Aragon

Rule-based streaming data cleansing application written in Python. Runs on Apache Kafka via Faust.

Overview

Current features:

Modern, type-annotated Python (3.7).
Fully asynchronous execution.
Docker-based execution.
Database of rules.
Scalable manager/worker architecture via event sourcing.

Planned features:

Efficient application of word-based and regex-based rules.
Read from and output to Kafka topics.

Installation

This project entirely runs inside Docker and Docker Compose, so make sure to have these installed.

Before starting Docker Compose, create and fill in the following .env file:

DATABASE_USER=...
DATABASE_PASSWORD=...
DATABASE_NAME=...

You should also run chmod -R +x tools.

Usage

To start all services, run:

docker-compose up -d

After running this for the first time, run:

./tools/setup.sh

to setup Kafka topics and other resources.

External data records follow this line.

Computed values

- α-cristobalite SiO₂(101) slab bearing 4.9 single silanols (≡Si-OH) per square nanometer of surface, band of the Mo-N stretch of NH2 bonded to Mo (mixed with the wag of NH2 bonded to Mo; one mode per cell) at the reacting site after the step O-MoCl4* + NH3 → O-MoCl3(NH2)* + HCl (earlier: MoCl5 binds at O-H and loses Cl as HCl), 1.6 nm² surface cell: DFT-PBEsol (remark: the product may have lower forms) mean bond distance of the stretching bonds 1.911 Å
- reaction Rh(acac)(CO)2* → Rh(CH3C(O)CHC(CH2)O)(CO)2* + H* on Rh(111), acac: acetylacetonate: r2SCAN+rVV10//rev-vdW-DF2 (remark: the same calculation in rev-vdW-DF2 missed its lab check; the slab's lower magnetic state isn't used) forward activation barrier from the adsorbed reactant 0.33 eV, transition-state energy relative to the gas-phase reactant -3.62 eV
- Cl_O defect in a-Ga-Zn-O (Ga/Zn = 5/1), on a threefold O site with Ga neighbors at 1.84, 1.92 and 1.96 Å in the pristine host, Fermi energy at the conduction band edge, with respect to ½Cl₂ and ½O₂: DFT-HSE06 (remark: a learned potential made the glass; not checked against measurements; one site in one model) formation energy of the defect in the +1 charge state 3.07 eV, formation energy of the defect in the -1 charge state 3.84 eV
- H₃O⁺-assisted cleavage of the Si–O bond by HF in water for the Si(OSiH₃)₂(OH)-OSiH₃ cluster model of SiO₂, reactants plus 3 explicit H2O, preformed etchant complex conc. 1 M, associative mechanism: ωB97M-V/SMD//B3LYP-D4 (remark: this method missed its lab check) ΔE‡_elec(gas) contribution to ΔG‡ (25 °C) -18.3 kJ/mol, continuum solvation term of the activation Gibbs energy ΔG‡ at 25 °C 3.2 kJ/mol, contribution of the zero-point energy change to the free energy of activation at 25 °C 19.7 kJ/mol, thermal enthalpy contribution to the Gibbs free energy of activation at 25 °C -4.2 kJ/mol, entropy term (-TΔS) of the free energy barrier at 25 °C 68.0 kJ/mol
- a-In–Ga–Zn–O with cation ratio In:Ga:Zn = 5:1:3, O atom (neighbours Ga at 1.87 Å (which has 4 O), Zn at 1.88 Å (3 O), Zn at 1.91 Å (4 O); 2.86 Å from the defect) at an O vacancy (charge +2; the missing O was bonded to 2 In and 2 Zn; nearest metals In at 2.4 Å, Zn at 2.5 Å, Zn at 2.5 Å, In at 2.7 Å and Zn at 3.0 Å): HSE06 ΔSCF on r2SCAN geometries (remark: not checked against measurements; a learned potential made the glass; without the cell's charged background, about 0.2 eV higher per unit of positive charge) core-electron binding energy shift ΔCEBE of O 1s from the O mean in the defect-free film 0.37 eV
- otherwise H-covered Si(001)-2×1, reaction SiCl2(g) → SiCl2* (addition to dangling bonds; the Si atom bridges the two sites) at the two atoms of one dimer (bare Ge and bare Ge), 2.36 nm² cell: RPBE//r2SCAN+rVV10 (remark: not checked against measurements) reaction energy ΔE, separated reactants → product -1.38 eV
- gas-phase dissociation iPr → CH3CH + CH3, parent molecule: isopropyl radical: r2SCAN-D4//ωB97X-D3(BJ) (remark: not checked against measurements; a ground state's spin is unsure) bond dissociation energy D_0 3.93 eV
- (Ti, C)-codoped rock-salt AlN with 4.17% of the cations replaced by Ti and 4.17% of the anions by C, unstressed, disorder represented by a single Al₄₆Ti₂C₂N₄₆ quasirandom cell: DFT (LDA) (remark: the same calculation in r2SCAN+rVV10 missed its lab check) energy difference from the wurtzite phase, E − E_wurtzite 173.2 meV per formula unit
{"compound": "yttrium orthoaluminate (YAlO3)", "space_group": "R-3c", "system": "(11-20) surface, 10.6-Å-thick slab", "method": "RPBE", "remark": "doubtful: it includes the strain energy of another functional's geometry", "surface energy [J m⁻²]": 1.17}
{"compound": "Ti2NBr", "space_group": "P-6m2", "method": "RPBE", "remark": "doubtful: it includes the strain energy of another functional's geometry", "E_f [eV/atom]": -0.62}
{"compound": "orthorhombic PtSi", "space_group": "Pnma", "system": "(010) surface, 3.6 Å film", "method": "PBE", "WF [eV]": 5.05, "experiment": "PtSi (Pnma): work function = 4.97 eV"}
{"compound": "andalusite (Al2SiO5)", "system": "neutral O_i defect, 32-atom host supercell, chemical potentials taken from the elemental phases", "method": "RPBE", "remark": "doubtful: it includes the strain energy of another functional's geometry", "E_form [eV]": 2.52}
{"compound": "cubic niobium carbide", "system": "(001) surface, 6.7-Å-thick slab", "method": "PBEsol", "WF [eV]": 3.59, "experiment": "NbC (Fm-3m): work function = 4.02 eV (298 K)"}
{"compound": "PdNiSi", "space_group": "P-62m", "system": "(10-10) surface, 21.3-Å-thick slab", "method": "PBE", "WF [eV]": 4.71}
{"compound": "MgHfB4", "space_group": "Pmmm", "system": "neutral Va_B defect (site 1 of 2), periodic cell with 24 atoms", "method": "PBEsol", "electronic density of states near the Fermi level (within about 0.4 eV) [states/eV per atom]": 0.237}
{"compound": "MnCo2Si", "system": "(110) surface slab, roughly 8 Å in thickness, outermost Co sites occupied by Ni", "method": "PBEsol", "electronic density of states near the Fermi level (within about 0.2 eV) [states/eV per atom]": 0.532, "spin polarization around the Fermi energy [%]": 21.62, "maximum atom-resolved spin moment [μ_B]": 3.465}
{"compound": "SbGaSe2Te", "space_group": "R3m", "method": "LDA", "electronic density of states near the Fermi level (within about 0.2 eV) [states/eV per atom]": 0.177}
{"compound": "orthorhombic perovskite scandium aluminate", "system": "Hf_Sc defect, 25% Hf substitution", "method": "HSE06", "remark": "doubtful", "total spin magnetic moment of the cell [μ_B]": 0.000, "maximum atom-resolved spin moment [μ_B]": 0.001}
{"compound": "cubic strontium fluoride", "system": "neutral F_i defect, supercell size: 24 atoms, chemical potential limit: F-rich", "method": "PBEsol", "E_form [eV]": 0.72}
{"compound": "Mo3Te2Se4", "system": "freestanding sheet", "method": "r²SCAN", "VBM depth below vacuum [eV]": 5.23}
{"compound": "barium disilicide (BaSi2)", "space_group": "P6/mmm", "method": "r2SCAN+D3(BJ)", "electronic density of states near the Fermi level (within about 0.4 eV) [states/eV per atom]": 0.486}
{"compound": "Li2CuAgGa4S8", "space_group": "Amm2", "method": "SevenNet-0 (machine-learned potential)", "bulk modulus [GPa]": 51}
{"compound": "wurtzite gallium nitride", "space_group": "P63mc", "system": "(10-10) surface, 8.4-Å-thick slab", "method": "HSE06@PBE", "computed Eg [eV]": 2.65, "experiment": "bulk GaN (wurtzite, P63mc): band gap = 3.4 eV (at Γ)"}
{"compound": "MnCl2", "space_group": "Ccce", "system": "Cu substituting for Mn, 1 in 8", "method": "PBE+D3(BJ)", "unit-cell edge length a [angstrom]": 5.247, "lattice parameter b [angstrom]": 5.263, "cell length c [angstrom]": 10.65, "doped-site bond distance d_avg, averaged over the 4 nearest neighbours [angstrom]": 2.284, "volume change per atom [%]": -1.640}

You can interact with the api using any HTTP client, e.g. HTTPie:

http get localhost:8041/rules/
http post localhost:8041/rules/ pattern=batman
http get localhost:8041/rules/1
http delete localhost:8041/rules/1

Workers are notified of additions and removals of rules. When creating or deleting a rule, an event is sent to the rules topic, which the worker consumes:

$ docker-compose logs -f worker
...
worker_1     | [2019-08-10 21:53:20,351: WARNING]: ADD @b'2': Rule(id=2, pattern='superman', is_regex=False)
worker_1     | [2019-08-10 21:53:41,595: WARNING]: REMOVE @b'2'

To consume the rules topic for debugging purposes, run:

./tools/consume_rules.sh [--from-beginning]

Reference

Services

The docker-compose.yml file declares the following services:

zookeeper: a Zookeeper instance (cluster metadata).
broker: a Kafka broker.
db: a PostgreSQL database.
api: web API application (available at http://localhost:8041).
worker: stream processing worker.

Development

python -m venv venv
. venv/bin/activate
pip install -r requirements.txt
pip install -r aragon/api/requirements.txt